You can create manual test cases to test your application using Microsoft Test Manager. In a manual test case, you can document all the required test steps for a specific scenario and any other information that you must have to run the manual test. This might include attaching files to the manual test case. You must add your manual test cases to a test plan to be able to run them using Test Runner. By adding your manual test cases to a plan you can save the results every time that you run your test.

Note

To add manual test cases into your test plan, you must use Microsoft Test Manager. A test case is a work item; therefore, it can also be viewed and edited like any other work item from Visual Studio. However, to edit the test steps, you must use Microsoft Test Manager.

Requirements

  • Visual Studio Ultimate, Visual Studio Premium, Visual Studio Test Professional

Tip

You can now perform exploratory testing. Exploratory testing is the testing of an application without a set of tests defined in advance. During an exploratory test session, you are not restricted to a script or a set of predetermined steps as you are with a manual test. You can run an exploratory test that is either associated with a requirements category work item type, for example a user story. An exploratory test session can also simply be run simply by starting a session. This is referred to as a non-specific exploratory test session. As with manual tests, you can submit bugs with action steps, comments, screenshots, file attachments, and video or voice recordings that you add when you run your exploratory tests. Additionally, you can create manual test cases from the action steps that are recorded during your exploratory testing session. For more information, see Performing Exploratory Testing Using Microsoft Test Manager.

Tasks

Use the following topics to help you create manual test cases:

Tasks

Associated Topics

Creating a Manual Test Case: You can create a manual test case with both action and validation test steps using Microsoft Test Manager. You can also add test steps by copying and pasting from Microsoft Excel and Microsoft Word.
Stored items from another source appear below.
DFT results

Q: What does GGA-PBEsol give for W occupying Si sites at the (011) twin plane in C54 TiSi2 (solute loading 0.88 atoms nm⁻², a the shortest axis, c the longest) (remark: not checked against measurements)?
A: The segregation energy relative to the equivalent site in bulk TiSi2 (negative if bound), most stable site is -0.31 eV.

Computed values

With GGA-PBEsol, we obtain for rhombohedral AlGaO3 in No. 161 (-0.5% axial strain in the [0001] direction) a directionally averaged hole effective mass (harmonic mean) of 1.515 m_0 and a strain energy of 0.282 meV atom⁻¹. With PBE+D3(BJ), we obtain for litharge (PbO) a directionally averaged hole effective mass (harmonic mean) of 2.960 m_0. With r2SCAN meta-GGA, we obtain for trigonal Ga5AlN6 in No. 156 (-1.5% biaxial strain parallel to (0001)) a directionally averaged hole effective mass (harmonic mean) of 0.560 m_0, a strain energy of 7.443 meV atom⁻¹ and a mean in-plane stress σ∥ (positive = tensile) of -7.259 GPa. Calculations on tetragonal ScLuIn2O6 in No. 121 with GGA-PBE yield a directionally averaged hole effective mass (harmonic mean) of 0.780 m_0.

DFT results

Mo2 S3 Se3 Sn1 in No. 156 by LDA (remark: doubtful: it includes the strain energy of another functional's geometry) => heat of formation -0.5 eV per atom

First-principles data

r2SCAN meta-GGA run on K3Mn2P2F (space group Imm2) finished: density = 2.80 g/cm³, energy above competing phases = 33 meV/atom, cohesive energy = 3.30 eV/atom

Task: estimate the DFT (LDA) result for Cs2TeN2 (space group R-3m).
Answer: elastic stiffness constant C13 6.14 GPa, elastic stiffness constant C33 47.13 GPa, elastic stiffness constant C44 6.83 GPa, Hill-averaged Poisson ratio 0.314, polycrystalline P-wave velocity 2.370 km s⁻¹ and transverse sound velocity v_t of the polycrystalline aggregate 1.235 km s⁻¹

Q: What does DFT-HSE06 give for Ta2RuNi (space group P4/mmm)?
A: The elastic stiffness constant C13 is 208.8 GPa, the elastic stiffness constant C33 is 361.7 GPa, the elastic stiffness constant C44 is 104.9 GPa, the Hill-averaged Poisson ratio is 0.377, the polycrystalline P-wave velocity is 4.796 km s⁻¹ and the transverse sound velocity v_t of the polycrystalline aggregate is 2.133 km s⁻¹.

Q: What does DFT-HSE06 give for HfZr2Cu (space group P4/mmm)?
A: The elastic stiffness constant C13 is 78.73 GPa, the elastic stiffness constant C33 is 156.1 GPa, the elastic stiffness constant C44 is 64.89 GPa, the Hill-averaged Poisson ratio is 0.279, the polycrystalline P-wave velocity is 4.537 km s⁻¹ and the transverse sound velocity v_t of the polycrystalline aggregate is 2.514 km s⁻¹.

Task: estimate the DFT (LDA) result for Na2MgHgF6 (space group R3).
Answer: elastic stiffness constant C13 53.02 GPa, elastic stiffness constant C33 77.22 GPa, elastic stiffness constant C44 24.59 GPa, Hill-averaged Poisson ratio 0.357, polycrystalline P-wave velocity 4.422 km s⁻¹ and transverse sound velocity v_t of the polycrystalline aggregate 2.088 km s⁻¹

Q: What does DFT-PBEsol give for RhPt2Zn (space group I-4m2)?
A: The elastic stiffness constant C13 is 204.3 GPa, the elastic stiffness constant C33 is 321.8 GPa, the elastic stiffness constant C44 is 107.5 GPa, the polarization-averaged intraband plasma energy is 3.836 eV, the ħω_p,ab is 4.138 eV and the ħω_p,c is 3.144 eV.

Q: What does DFT-PBEsol give for La2AgC (space group R-3m)?
A: The elastic stiffness constant C13 is 41.58 GPa, the elastic stiffness constant C33 is 103.2 GPa, the elastic stiffness constant C44 is 25.00 GPa, the polarization-averaged intraband plasma energy is 3.171 eV, the ħω_p,ab is 3.719 eV and the ħω_p,c is 1.579 eV.

Q: What does DFT-HSE06 give for MgY2ZrN4 (space group I-42m)?
A: The elastic stiffness constant C13 is 108.5 GPa, the elastic stiffness constant C33 is 147.3 GPa, the elastic stiffness constant C44 is 61.70 GPa, the Hill-averaged Poisson ratio is 0.349, the polycrystalline P-wave velocity is 6.255 km s⁻¹ and the transverse sound velocity v_t of the polycrystalline aggregate is 3.008 km s⁻¹.

Q: What does DFT-PBEsol give for Rb3ClBr2 (space group P-3m1)?
A: The elastic stiffness constant C13 is 11.90 GPa, the elastic stiffness constant C33 is 20.55 GPa, the elastic stiffness constant C44 is 11.73 GPa, the Hill-averaged Poisson ratio is 0.286, the polycrystalline P-wave velocity is 2.748 km s⁻¹ and the transverse sound velocity v_t of the polycrystalline aggregate is 1.505 km s⁻¹.

Q: What does DFT (LDA) give for Co2WAl (space group P4/mmm)?
A: The elastic stiffness constant C13 is 188.6 GPa, the elastic stiffness constant C33 is 383.1 GPa, the elastic stiffness constant C44 is 191.2 GPa, the Hill-averaged Poisson ratio is 0.262, the polycrystalline P-wave velocity is 6.295 km s⁻¹ and the transverse sound velocity v_t of the polycrystalline aggregate is 3.577 km s⁻¹.

Task: estimate the DFT-PBEsol result for CaZnSbH (space group R-3m).
Answer: elastic stiffness constant C13 22.07 GPa, elastic stiffness constant C33 88.59 GPa, elastic stiffness constant C44 31.99 GPa, Hill-averaged Poisson ratio 0.227, polycrystalline P-wave velocity 4.446 km s⁻¹ and transverse sound velocity v_t of the polycrystalline aggregate 2.643 km s⁻¹

Q: What does DFT-PBEsol give for Ba3Ga2O6 (space group I4/mmm)?
A: The elastic stiffness constant C13 is 61.12 GPa, the elastic stiffness constant C33 is 184.1 GPa, the elastic stiffness constant C44 is 44.95 GPa, the Hill-averaged Poisson ratio is 0.306, the polycrystalline P-wave velocity is 5.164 km s⁻¹ and the transverse sound velocity v_t of the polycrystalline aggregate is 2.731 km s⁻¹.

Task: estimate the vdW-DF-C09 result for CdSiS3 (space group R-3).
Answer: elastic stiffness constant C13 44.45 GPa, elastic stiffness constant C33 121.8 GPa, elastic stiffness constant C44 10.38 GPa and Hill-averaged Poisson ratio 0.367

Task: estimate the DFT-HSE06 result for ordered Mg0.5Cd0.5Pt (space group I4/mmm).
Answer: elastic stiffness constant C13 124.6 GPa, elastic stiffness constant C33 191.0 GPa, elastic stiffness constant C44 80.81 GPa, Hill-averaged Poisson ratio 0.316, polycrystalline P-wave velocity 4.101 km s⁻¹ and transverse sound velocity v_t of the polycrystalline aggregate 2.128 km s⁻¹

Task: estimate the DFT-PBEsol result for Cd3Zn2S3Se2 (space group R3m).
Answer: elastic stiffness constant C13 43.08 GPa, elastic stiffness constant C33 107.4 GPa, elastic stiffness constant C44 17.86 GPa, Hill-averaged Poisson ratio 0.350, polycrystalline P-wave velocity 4.245 km s⁻¹ and transverse sound velocity v_t of the polycrystalline aggregate 2.040 km s⁻¹

Q: What does DFT-PBEsol give for CuAl2AsSe2 (space group I-4m2)?
A: The elastic stiffness constant C13 is 58.35 GPa, the elastic stiffness constant C33 is 99.46 GPa, the elastic stiffness constant C44 is 41.04 GPa, the Hill-averaged Poisson ratio is 0.310, the polycrystalline P-wave velocity is 5.089 km s⁻¹ and the transverse sound velocity v_t of the polycrystalline aggregate is 2.671 km s⁻¹.

Task: estimate the DFT-HSE06 result for AgCuGa (space group P-6m2).
Answer: elastic stiffness constant C13 57.04 GPa, elastic stiffness constant C33 140.6 GPa, elastic stiffness constant C44 23.18 GPa, Hill-averaged Poisson ratio 0.335, polycrystalline P-wave velocity 4.033 km s⁻¹ and transverse sound velocity v_t of the polycrystalline aggregate 2.008 km s⁻¹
Calculated properties

| formula | space group | system | method | remark | result |
|---|---|---|---|---|---|
| CoPdCu₂N | P4/mmm | - | DFT (r2SCAN) | doubtful: the run may have ended in a false, metastable or unconverged electronic or spin state | density of states N(E) averaged over approximately EF ± 0.2 eV 0.337 states/eV per atom; spin polarization near EF -61.48 %; maximum site-projected spin moment 1.646 μ_B |
| TiPd | P4/nmm | - | r²SCAN+SOC | - | density of states N(E) averaged over approximately EF ± 0.2 eV 0.914 states/eV per atom |
| SnCd3STe3 | Pm | on the lattice of SnGe3STe3 | N12 | - | density of states N(E) averaged over approximately EF ± 0.2 eV 0.194 states/eV per atom |
| Hf₃S | R-3c | - | r²SCAN+rVV10 | - | density of states N(E) averaged over approximately EF ± 0.2 eV 0.618 states/eV per atom |
| YAg₂Al | P6₃/mmc | at the lattice parameters of YPd₂Al | rMS-RPBEl | - | density of states N(E) averaged over approximately EF ± 0.2 eV 0.547 states/eV per atom |
| HfTi₂ | P-62m | - | DFT-PBEsol | - | density of states N(E) averaged over approximately EF ± 0.2 eV 0.928 states/eV per atom |
| Ti6Si2C | P4/mmm | - | DFT (r2SCAN) | - | density of states N(E) averaged over approximately EF ± 0.2 eV 0.949 states/eV per atom |
| TaAlSi | P3212 | - | rSCAN | - | density of states N(E) averaged over approximately EF ± 0.2 eV 0.408 states/eV per atom |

[rigid-ion Morse (force field)] tausonite (STO), uniaxial strain ∥ [001]: -1.5%: softest optical mode frequency at q = 0 (negative if unstable) = 170.6 cm⁻¹
[DFT (r2SCAN)] Bi2SSeTe, 2D form, -0.75% in-plane biaxial strain: softest optical mode frequency at q = 0 (negative if unstable) = 40.48 cm⁻¹
[vdW-DF] IrOS in P3m1, #156: softest optical mode frequency at q = 0 (negative if unstable) = 308.0 cm⁻¹
[r2SCAN+rVV10] half-Heusler YNiBi, biaxially strained by -3% in the (001) plane: softest optical mode frequency at q = 0 (negative if unstable) = 147.5 cm⁻¹
[DFT-PBE] In2AlAsSb2 in Imm2, #44, (001) biaxial strain, ε_∥ = -4.5%, ε_⊥ = 0: softest optical mode frequency at q = 0 (negative if unstable) = 26.59 cm⁻¹
[PET-MAD-S 1.6 (machine-learned potential)] Hg5STe4 in I4/mmm, #139: softest optical mode frequency at q = 0 (negative if unstable) = -31.47 cm⁻¹
[MACE-MPA-0 (machine-learned potential)] PtNi3Ge2Si2 in Pm: softest optical mode frequency at q = 0 (negative if unstable) = 79.96 cm⁻¹
[DFT (LDA)] SnSiGe2 in P-4m2, #115, uniaxial strain ∥ [100]: -3%: softest optical mode frequency at q = 0 (negative if unstable) = 61.23 cm⁻¹
[DFT-PBE] In2O3 in P-3m1: softest optical mode frequency at q = 0 (negative if unstable) = 89.28 cm⁻¹
[DFT-PBEsol] InGa2Al3As6 in Pm, #6: softest optical mode frequency at q = 0 (negative if unstable) = 44.72 cm⁻¹
[DFT-PBEsol] RuAg2 in Fm-3m: softest optical mode frequency at q = 0 (negative if unstable) = 136.1 cm⁻¹
[DFT-PBE] MgZnNF in P-6m2: softest optical mode frequency at q = 0 (negative if unstable) = 133.6 cm⁻¹
[DFT-PBEsol] LaZn2 in P6/mmm, #191, under +1.5% shear between [1-100] and [0001]: softest optical mode frequency at q = 0 (negative if unstable) = 119.4 cm⁻¹
[PET-OMat-S (machine-learned potential)] barium disilicide in P4132, #213, in the unit cell of SrSi2: softest optical mode frequency at q = 0 (negative if unstable) = 62.36 cm⁻¹
[PET-OMAD-S (machine-learned potential)] GaAlPSb in Pmm2, #25: softest optical mode frequency at q = 0 (negative if unstable) = 75.45 cm⁻¹
[PET-MAD-S 1.6+D3(BJ) (machine-learned potential)] K2TaNbS6 in Fm-3m, #225: softest optical mode frequency at q = 0 (negative if unstable) = -93.67 cm⁻¹
[PET-OMat-S (machine-learned potential)] RuNi2Si6 in P-3m1, #164: softest optical mode frequency at q = 0 (negative if unstable) = 65.20 cm⁻¹
[PET-OMAD-S (machine-learned potential)] BaSrHg10 in P6/mmm, #191: softest optical mode frequency at q = 0 (negative if unstable) = -27.35 cm⁻¹
[GFN1-xTB (tight binding)] CuPt-ordered InGaP2 in R3m, at 4.5 GPa: softest optical mode frequency at q = 0 (negative if unstable) = 43.92 cm⁻¹
[DFT-PBEsol] KMgScN2 in P-4m2, +0.8% uniaxial strain along [001]: softest optical mode frequency at q = 0 (negative if unstable) = 50.51 cm⁻¹
[DFT (r2SCAN)] TaPbS2 in P63/mmc: softest optical mode frequency at q = 0 (negative if unstable) = 15.14 cm⁻¹
[DFT-PBEsol] W2MoSi6 in C2/m, #12: softest optical mode frequency at q = 0 (negative if unstable) = 129.4 cm⁻¹
[DFT-PBE] Ba2ZrTiO6 in Fm-3m, #225, P = 5 GPa (remark: doubtful): softest optical mode frequency at q = 0 (negative if unstable) = 106.7 cm⁻¹
[DFT (r2SCAN)] Sc4InAlN6 in C2/m, #12, uniaxial strain ∥ [001]: -1%: softest optical mode frequency at q = 0 (negative if unstable) = 132.1 cm⁻¹, average high-frequency dielectric constant = 8.140, zero-frequency electronic refractive index (directional average) = 2.853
DFT results

When a surface P atom (bonded to 3 In, and to Hf of the adsorbate; 0.3 Å below the adsorbate-free surface's top heavy atom) beside the adsorbed product of the step HfCl4 → HfCl3* + Cl* on bare InP(110) (coverage 0.68 per nm²) is calculated with r2SCAN+rVV10 (remark: the product may have lower forms), the shortest P-In bond distance is 2.57 Å, the longest P–In bond length is 2.68 Å and the distance from surface P to the bonded Hf atom of the adsorbate is 2.48 Å.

- Ga2InPAs2 in P3m1, cadmium replacing indium (CdIn), 1 in 4: PBE substitutional energy 0.55 eV
- ordered Sn0.125Ge0.75Si0.125 in P3m1, gallium replacing tin (GaSn), 1 in 4: PBEsol substitutional energy -0.36 eV
- ordered Ge2.5Si0.5N4 in R-3m, sulfur replacing nitrogen (SN) (next to 4 Ge), 1 in 16: PBE (remark: doubtful) substitutional energy 3.11 eV
- ordered Mg0.75Zn0.25O in R-3m, nitrogen replacing oxygen (NO) (next to 6 Mg), 1 in 36: r2SCAN (remark: doubtful: it includes the strain energy of another functional's geometry) substitutional energy 6.01 eV
- 1T-TaS2 in P-3m1, bromine replacing sulfur (BrS), 1 in 18: PBE+D3(BJ) substitutional energy -0.08 eV
- HfNbC2 in P3m1, P substituting for C, 1 in 18: PBE substitutional energy 0.51 eV
- HgZnS2 in P63mc, Se substituting for S (next to 1 Hg and 3 Zn), 1 in 16: PET-OMAD-S (machine-learned potential) substitutional energy 0.13 eV
- SnScSe2I in I-4m2, indium replacing tin (InSn), 1 in 5: PBE (remark: doubtful) substitutional energy 0.03 eV
- AlAg in Pm, zinc replacing aluminum (ZnAl) (site 2 of 4), 1 in 16: MACE-MPA-0 (machine-learned potential) substitutional energy 0.07 eV
- ordered Sc0.75In0.25N in C2/m, gallium replacing indium (GaIn), 1 in 4: r2SCAN substitutional energy -0.28 eV
- ordered Zr0.5Ti0.5N in P4/mmm, oxygen replacing nitrogen (ON) (next to 2 Ti and 4 Zr), 1 in 16: PBE substitutional energy -1.59 eV
- rock-salt CsCl in Fm-3m, tellurium replacing chlorine (TeCl), 1 in 16: r2SCAN substitutional energy 3.76 eV
- SnPbPCl in R3m, selenium replacing phosphorus (SeP), 1 in 7: SevenNet-l3i5 (machine-learned potential) substitutional energy -0.80 eV
- SnGe3SSe3 in Pm, bismuth replacing selenium (BiSe) (next to 2 Ge and 1 Sn), 1 in 12: PBE (remark: doubtful: it includes the strain energy of another functional's geometry) substitutional energy 1.74 eV
- Al10CoMo in R-3, platinum replacing cobalt (PtCo), 1 in 4: LDA substitutional energy -0.66 eV
- CdSn2SeTe2 in P3m1, arsenic replacing selenium (AsSe), 1 in 4: r2SCAN substitutional energy 1.08 eV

In addition, you can add parameters to a manual test case to run the test multiple times with different data.

Speed Up Manual Test Case Creation: You can create a copy of an existing manual test case as a starting point to create another test case. You can create a test case from Microsoft Excel or Microsoft Word. You can copy and paste test steps from other test cases. Or you can use actions that you record when you run a test to create a test case.

Reduce Maintenance by Sharing Test Steps: You can share test steps between manual test cases. For example, if each test case has to log on to the application under test, you can create shared steps to perform these actions and add it to each test case.

In addition, you can add parameters to your shared steps to use them in test cases where you want to run the test multiple times with different data.

Remove a Test Case That Is No Longer Required: If a test case is no longer required to test your application, then you can change the state of the test case to closed.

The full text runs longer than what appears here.